FIGURE
10 filter trained by K-means (left) and convolutional K-means (Right)
over STL-10 dataset
Convolutional K-means was claimed to have significantly reduced the
redundancy in centroids compared to classical K-means. In convolutional
K-means, the size of windows from the input images is two times bigger
than the filter size and randomly selected. The convolution operation
would be performed over the entire window with centroids of K-means
filter to obtain a similarity matrix at each location. The patch with
the most significant activation from the window can be considered the
closest to the centroid, and its specific location can be assigned to
the matching centroid. The filter size and the number of filters were
treated as hyperparameters for optimum performance. While keeping the
filter size fixed at 11x11, the number of filters varied and increasing
the number of filters resulted in better performance. Similarly, the
number of filters was fixed at 96, with the filters’ size varied, and
the results were compared. In both cases, it was observed that the
filters learned through convolutional K-means consistently outperformed
those learned by classical K-means.

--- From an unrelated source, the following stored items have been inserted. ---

Lattice="11.471 -0.129 0.153 -0.1281 11.8684 0.2918 0.1527 0.2932 11.757" pbc="T T T"
Si 3.898 5.398 0.278
O 10.34 5.016 0.424
O 3.349 6.895 0.434
O 7.369 7.139 0.365
N 0.064 10.271 0.363
Si 11.144 6.377 0.538
O 10.104 7.522 1.079
Si 3.741 8.256 1.207
O 6.818 0.23 1.365
O 8.409 3.696 1.434
O 0.845 6.322 1.47
O 4.143 4.666 1.718
O 5.288 8.076 1.743
Si 6.77 7.362 1.863
O 2.548 8.277 2.342
Si 8.253 4.66 2.748
Si 1.31 7.223 2.714
Si 9.702 7.345 2.664
C 6.645 5.71 2.786
O 9.487 5.723 2.878
Si 5.09 4.765 3.056
C 8.037 8.033 3.228
Si 6.84 11.728 3.247
O 8.259 10.915 3.388
O 0.025 11.434 3.518
O 5.513 3.314 3.644
C 11.288 7.966 3.553
O 5.628 10.628 3.59
O 1.791 6.057 3.743
O 8.45 3.59 3.95
Si 0.027 9.88 4.035
O 10.287 1.526 4.15
Si 6.854 6.865 4.221
O 4.268 5.493 4.28
Si 8.387 9.543 4.302
Si 0.083 0.697 4.433
C 7.162 1.109 4.472
O 5.623 7.938 4.468
Si 8.821 2.159 4.615
O 1.59 1.252 4.748
O 4.224 1.335 4.686
Si 2.95 6.205 4.848
Si 5.593 9.546 4.835
Si 5.58 2.234 4.861
O 1.454 9.901 4.912
O 3.027 7.805 5.114
C 9.977 9.473 5.223
Si 10.674 7.701 5.341
O 7.118 5.919 5.521
O 9.68 6.427 5.621
Si 2.928 1.255 5.673
C 7.149 9.824 5.71
Si 1.978 8.755 5.933
O 4.433 9.944 5.898
O 9.159 2.558 6.147
Si 7.188 11.642 6.139
O 2.456 5.602 6.274
O 11.12 11.728 6.318
O 5.373 2.987 6.377
Si 8.355 6.117 6.545
C 0.496 7.846 6.494
O 2.865 2.565 6.647
Si 9.912 10.686 6.613
O 6.099 0.104 6.85
O 8.658 11.704 6.835
O 3.244 11.989 7.095
Si 1.271 6.272 7.158
O 8.061 7.565 7.211
Si 7.062 8.804 7.282
O 11.505 5.102 7.378
O 5.514 8.216 7.443
O 2.732 9.011 7.37
Si 4.312 9.327 7.449
Si 4.17 2.908 7.575
Si 8.998 2.957 7.674
C 8.685 4.833 7.851
O 10.093 9.755 7.916
Si 4.617 11.966 8.044
Si 11.008 8.437 8.093
O 7.754 2.08 8.246
Si 10.304 5.528 8.4
O 10.319 2.589 8.587
O 3.562 4.014 8.635
O 1.839 6.667 8.645
O 10.196 7.128 8.638
O 7.351 9.671 8.65
C 4.836 1.593 8.785
C 4.635 10.382 8.984
O 0.546 9.038 9.08
Si 6.511 2.291 9.267
O 6.323 3.927 9.27
Si 7.592 4.951 9.359
O 7.206 6.506 9.561
O 1.196 3.328 9.667
Si 1.484 7.876 9.689
O 10.777 4.868 9.769
Si 6.236 9.934 9.811
Si 11.068 3.273 9.866
Si 2.725 3.74 10.021
O 2.736 8.738 10.147
Si 3.879 1.092 10.351
Si 3.428 10.162 10.433
O 5.849 8.506 10.503
O 2.739 11.665 10.454
O 7.026 1.73 10.717
O 8.343 4.501 10.708
O 0.601 7.211 10.826
O 3.181 2.432 10.864
Si 6.506 7.093 10.884
O 6.734 10.966 10.988
O 2.996 4.949 11.06
O 10.327 2.888 11.278
O 5.502 5.91 11.343
O 4.881 0.598 11.527
Si 6.487 0.45 11.57
N 10.966 11.065 11.708
Si 9.436 4.157 11.84
O 3.88 9.86 11.999

A cell of the film with one added N2 (10 C, 2 N, 64 O and 42 Si atoms), relaxed in r2SCAN+rVV10:
118
Lattice="11.471 -0.129 0.153 -0.1281 11.8684 0.2918 0.1527 0.2932 11.757" pbc="T T T"
Si 3.898 5.397 0.271
O 10.328 5.032 0.41
O 3.348 6.893 0.427
O 7.369 7.143 0.354
Si 11.144 6.386 0.528
O 10.118 7.543 1.069
Si 3.74 8.256 1.197
O 6.816 0.232 1.356
O 8.408 3.703 1.424
O 0.841 6.32 1.464
O 4.144 4.666 1.711
O 5.287 8.079 1.734
Si 6.771 7.368 1.853
O 2.542 8.28 2.328
Si 8.254 4.668 2.738
Si 1.308 7.222 2.707
Si 9.703 7.358 2.651
C 6.645 5.715 2.777
O 9.487 5.735 2.86
Si 5.092 4.769 3.049
C 8.037 8.041 3.217
Si 6.84 11.734 3.239
O 8.258 10.922 3.384
C 11.289 7.971 3.546
O 0.025 11.436 3.51
O 5.515 3.319 3.639
O 5.628 10.632 3.581
O 1.791 6.056 3.734
O 8.454 3.598 3.94
Si 0.026 9.884 4.031
O 10.287 1.532 4.14
Si 6.855 6.871 4.21
O 4.268 5.497 4.271
Si 8.386 9.549 4.294
Si 0.082 0.701 4.423
C 7.162 1.115 4.464
O 5.623 7.944 4.457
Si 8.821 2.166 4.604
O 1.589 1.256 4.739
O 4.224 1.34 4.678
Si 2.95 6.207 4.84
Si 5.593 9.551 4.826
Si 5.58 2.238 4.855
O 1.453 9.905 4.907
O 3.024 7.807 5.103
C 9.975 9.476 5.217
Si 10.671 7.704 5.333
O 7.116 5.925 5.511
O 9.678 6.429 5.611
Si 2.926 1.259 5.665
C 7.149 9.828 5.702
Si 1.977 8.756 5.925
O 4.431 9.945 5.889
O 9.158 2.562 6.138
Si 7.187 11.646 6.131
O 2.454 5.603 6.264
O 11.118 11.733 6.308
O 5.372 2.991 6.371
Si 8.354 6.121 6.535
C 0.494 7.847 6.486
O 2.864 2.568 6.639
Si 9.912 10.691 6.607
O 6.097 0.107 6.841
O 8.657 11.707 6.831
Si 1.268 6.272 7.149
O 3.243 11.991 7.085
O 8.061 7.569 7.202
Si 7.062 8.807 7.273
O 11.501 5.104 7.368
O 5.514 8.217 7.434
O 2.731 9.01 7.361
Si 4.311 9.328 7.439
Si 4.168 2.909 7.568
Si 8.995 2.96 7.664
C 8.682 4.836 7.84
O 10.094 9.758 7.91
Si 4.615 11.967 8.035
Si 11.007 8.44 8.086
O 7.751 2.082 8.236
Si 10.301 5.53 8.391
O 10.314 2.592 8.579
O 3.561 4.015 8.629
O 1.838 6.666 8.634
O 10.194 7.131 8.63
O 7.35 9.672 8.643
C 4.833 1.593 8.778
C 4.633 10.383 8.973
O 0.545 9.038 9.073
Si 6.508 2.29 9.258
O 6.32 3.927 9.261
Si 7.588 4.952 9.348
O 7.202 6.507 9.551
O 1.193 3.333 9.657
Si 1.485 7.875 9.678
O 10.773 4.87 9.76
Si 6.232 9.934 9.802
Si 11.065 3.275 9.857
Si 2.722 3.74 10.014
O 2.739 8.735 10.136
Si 3.874 1.09 10.343
Si 3.427 10.161 10.421
O 2.736 11.662 10.448
O 5.845 8.506 10.493
O 7.029 1.726 10.706
O 8.338 4.501 10.696
O 0.609 7.209 10.819
N 10.565 11.663 10.808
O 3.171 2.428 10.856
Si 6.505 7.094 10.875
O 6.725 10.966 10.979
O 2.997 4.947 11.054
O 10.325 2.896 11.271
O 5.503 5.911 11.337
O 4.878 0.603 11.52
Si 6.484 0.45 11.562
N 9.904 11.219 11.585
Si 9.432 4.166 11.829
O 3.876 9.859 11.989

A cell of the film with one added N2 (10 C, 2 N, 64 O and 42 Si atoms), relaxed in r2SCAN+rVV10:
118
Lattice="11.471 -0.129 0.153 -0.1281 11.8684 0.2918 0.1527 0.2932 11.757" pbc="T T T"
Si 3.906 5.395 0.277
O 10.293 5.071 0.392
O 3.351 6.889 0.432
O 7.375 7.138 0.366
Si 11.136 6.404 0.528
O 10.121 7.565 1.081
Si 3.743 8.251 1.203
O 6.817 0.229 1.365
O 8.416 3.7 1.433
O 0.831 6.32 1.464
O 4.156 4.669 1.718
O 5.289 8.072 1.741
Si 6.775 7.362 1.863
N 1.614 2.777 1.989
N 0.588 3.207 1.963
O 2.543 8.275 2.331
Si 8.265 4.665 2.747
Si 1.309 7.217 2.709
Si 9.707 7.359 2.661
C 6.654 5.711 2.787
O 9.495 5.736 2.864
Si 5.1 4.764 3.057
C 8.04 8.038 3.227
Si 6.841 11.731 3.248
O 8.261 10.919 3.39
O 0.032 11.435 3.525
O 5.521 3.314 3.646
C 11.295 7.967 3.557
O 5.629 10.63 3.59
O 1.8 6.045 3.726
O 8.466 3.595 3.949
Si 0.032 9.88 4.042
O 10.285 1.516 4.163
Si 6.859 6.868 4.22
O 4.274 5.49 4.28
Si 8.389 9.546 4.302
Si 0.084 0.692 4.444
C 7.164 1.112 4.472
O 5.626 7.94 4.465
Si 8.822 2.162 4.617
O 4.224 1.339 4.687
O 1.587 1.253 4.763
Si 2.951 6.199 4.841
Si 5.596 9.547 4.834
Si 5.582 2.235 4.863
O 1.459 9.902 4.917
O 3.023 7.8 5.103
C 9.979 9.472 5.224
Si 10.675 7.699 5.34
O 7.118 5.921 5.521
O 9.68 6.425 5.617
Si 2.93 1.256 5.678
C 7.152 9.825 5.71
Si 1.982 8.749 5.931
O 4.434 9.94 5.897
Si 7.19 11.643 6.139
O 9.156 2.559 6.151
O 2.452 5.596 6.264
O 11.125 11.72 6.328
O 5.377 2.987 6.379
Si 8.357 6.116 6.543
C 0.498 7.843 6.492
Si 9.912 10.683 6.617
O 2.869 2.566 6.652
O 6.101 0.105 6.848
O 8.66 11.703 6.836
O 3.247 11.987 7.095
Si 1.27 6.267 7.152
O 8.065 7.565 7.21
Si 7.067 8.804 7.281
O 11.501 5.1 7.37
O 5.52 8.213 7.442
O 2.739 8.999 7.367
Si 4.317 9.323 7.447
Si 4.175 2.907 7.578
Si 8.999 2.956 7.678
C 8.686 4.832 7.848
O 10.091 9.749 7.918
Si 4.62 11.964 8.044
Si 11.011 8.436 8.091
O 7.756 2.078 8.251
Si 10.304 5.529 8.396
O 10.319 2.589 8.594
O 3.569 4.015 8.638
O 1.84 6.659 8.639
O 10.199 7.128 8.637
O 7.355 9.67 8.649
C 4.837 1.59 8.787
C 4.64 10.379 8.981
O 0.557 9.039 9.069
Si 6.51 2.29 9.268
O 6.318 3.927 9.261
Si 7.591 4.946 9.354
O 7.217 6.502 9.564
O 1.2 3.334 9.662
Si 1.492 7.874 9.679
O 10.782 4.872 9.764
Si 6.24 9.933 9.81
Si 11.072 3.28 9.866
Si 2.729 3.737 10.02
O 2.751 8.728 10.136
Si 3.876 1.085 10.35
Si 3.433 10.156 10.426
O 5.856 8.504 10.501
O 2.739 11.656 10.451
O 7.023 1.73 10.72
O 8.338 4.473 10.697
O 0.612 7.221 10.823
O 3.172 2.422 10.86
Si 6.514 7.092 10.884
O 6.734 10.967 10.987
O 3.002 4.939 11.066
O 10.345 2.906 11.286
O 5.508 5.909 11.339
O 4.878 0.594 11.527
Si 6.484 0.449 11.571
Si 9.435 4.167 11.836
O 3.88 9.854 11.994

A cell of the film with one added N2 (10 C, 2 N, 64 O and 42 Si atoms), relaxed in r2SCAN+rVV10:
118
Lattice="11.471 -0.129 0.153 -0.1281 11.8684 0.2918 0.1527 0.2932 11.757" pbc="T T T"
O 3.716 9.554 0.321
Si 3.894 5.386 0.357
O 7.364 7.13 0.446
O 10.321 5.014 0.503
O 3.342 6.88 0.52
Si 11.133 6.371 0.615
O 10.105 7.525 1.16
Si 3.733 8.245 1.288
O 6.805 0.218 1.447
N 1.089 3.111 1.484
O 8.399 3.686 1.514
O 0.833 6.312 1.55
O 4.135 4.649 1.797
O 5.279 8.066 1.825
Si 6.762 7.351 1.944
O 2.534 8.271 2.417
N 1.101 3.238 2.589
Si 9.693 7.339 2.742
Si 8.245 4.65 2.829
Si 1.299 7.215 2.794
C 6.636 5.698 2.867
O 9.478 5.716 2.952
Si 5.081 4.751 3.136
C 8.027 8.023 3.308
Si 6.828 11.717 3.33
O 8.247 10.904 3.471
C 11.279 7.957 3.635
O 0.013 11.422 3.604
O 5.503 3.301 3.726
O 5.616 10.615 3.671
O 1.783 6.048 3.819
O 8.445 3.579 4.03
Si 0.016 9.869 4.122
O 10.272 1.507 4.238
Si 6.845 6.853 4.301
O 4.256 5.48 4.358
Si 8.376 9.531 4.384
Si 0.071 0.682 4.522
O 5.613 7.926 4.548
C 7.15 1.097 4.554
Si 8.808 2.147 4.697
O 1.581 1.221 4.841
O 4.213 1.321 4.768
Si 5.568 2.221 4.944
Si 2.939 6.191 4.928
Si 5.582 9.534 4.916
O 1.444 9.887 4.997
O 3.016 7.791 5.195
C 9.965 9.459 5.307
Si 10.663 7.688 5.423
O 7.108 5.906 5.601
O 9.669 6.413 5.7
Si 2.919 1.237 5.759
C 7.138 9.812 5.791
Si 1.968 8.74 6.016
O 4.421 9.93 5.979
O 9.142 2.547 6.23
Si 7.176 11.629 6.22
O 2.442 5.585 6.351
O 11.106 11.712 6.406
O 5.362 2.975 6.459
Si 8.345 6.105 6.625
C 0.485 7.831 6.576
O 2.855 2.549 6.73
Si 9.898 10.671 6.699
O 8.645 11.69 6.919
Si 1.259 6.257 7.238
O 3.237 11.973 7.18
O 5.961 11.96 7.224
O 8.052 7.553 7.289
Si 7.052 8.792 7.363
O 11.491 5.089 7.46
O 5.505 8.202 7.524
O 2.722 8.996 7.453
Si 4.302 9.314 7.53
Si 4.158 2.894 7.658
Si 8.986 2.946 7.758
C 8.673 4.822 7.932
O 10.08 9.739 8.001
Si 4.609 11.953 8.129
Si 10.997 8.424 8.176
O 7.744 2.07 8.334
Si 10.292 5.516 8.482
O 10.309 2.579 8.668
O 3.549 4 8.716
O 1.83 6.651 8.723
O 10.184 7.116 8.721
O 7.341 9.657 8.731
C 4.825 1.58 8.869
C 4.627 10.368 9.066
O 0.539 9.023 9.159
O 6.309 3.918 9.349
Si 6.498 2.281 9.351
Si 7.577 4.943 9.437
O 7.193 6.499 9.637
O 1.184 3.319 9.751
Si 1.477 7.861 9.767
Si 11.056 3.263 9.949
O 10.763 4.857 9.852
Si 6.227 9.923 9.893
Si 2.713 3.727 10.104
O 2.731 8.72 10.227
Si 3.866 1.077 10.432
Si 3.418 10.147 10.511
O 2.727 11.648 10.536
O 5.842 8.498 10.589
O 7.012 1.723 10.803
O 8.324 4.5 10.79
O 3.171 2.418 10.944
O 0.597 7.194 10.905
Si 6.501 7.084 10.965
O 2.996 4.94 11.134
O 6.725 10.959 11.068
O 10.302 2.879 11.354
O 5.5 5.901 11.427
O 4.868 0.584 11.609
Si 6.474 0.44 11.652
Si 9.42 4.152 11.917

A cell of the film with one added N2 (10 C, 2 N, 64 O and 42 Si atoms), relaxed in r2SCAN+rVV10:
118
Lattice="11.471 -0.129 0.153 -0.1281 11.8684 0.2918 0.1527 0.2932 11.757" pbc="T T T"
Si 3.928 5.441 0.211
O 7.397 7.188 0.297
O 10.356 5.076 0.353
O 3.378 6.938 0.368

However, the method is not fully
unsupervised, as a backpropagation-trained weight matrix was used for
learning the connections.
4.2.2 | Self-organizing Map (SOM)
Self-organizing map (SOM) is another widely used clustering method. Like
K-means, SOM is also based on distance measurement; however, SOM can be
interpreted as a constraint K-means method. Traditional SOM can learn
and cluster similar attributes on a 2D map. The Euclidian distance is
measured between all the neurons on the map and input data. The node on
the map with minimum Euclidian distance is the Best matching unit (BMU).
Unlike K-means, the neighborhood neurons of BMU are also updated;
subsequently, the whole map represents the learning model. Though SOM is
a very simple and powerful clustering technic, the major drawback is its
shallow structure which may not be sufficient to learn efficient
information-carrying features from big datasets, specifically images.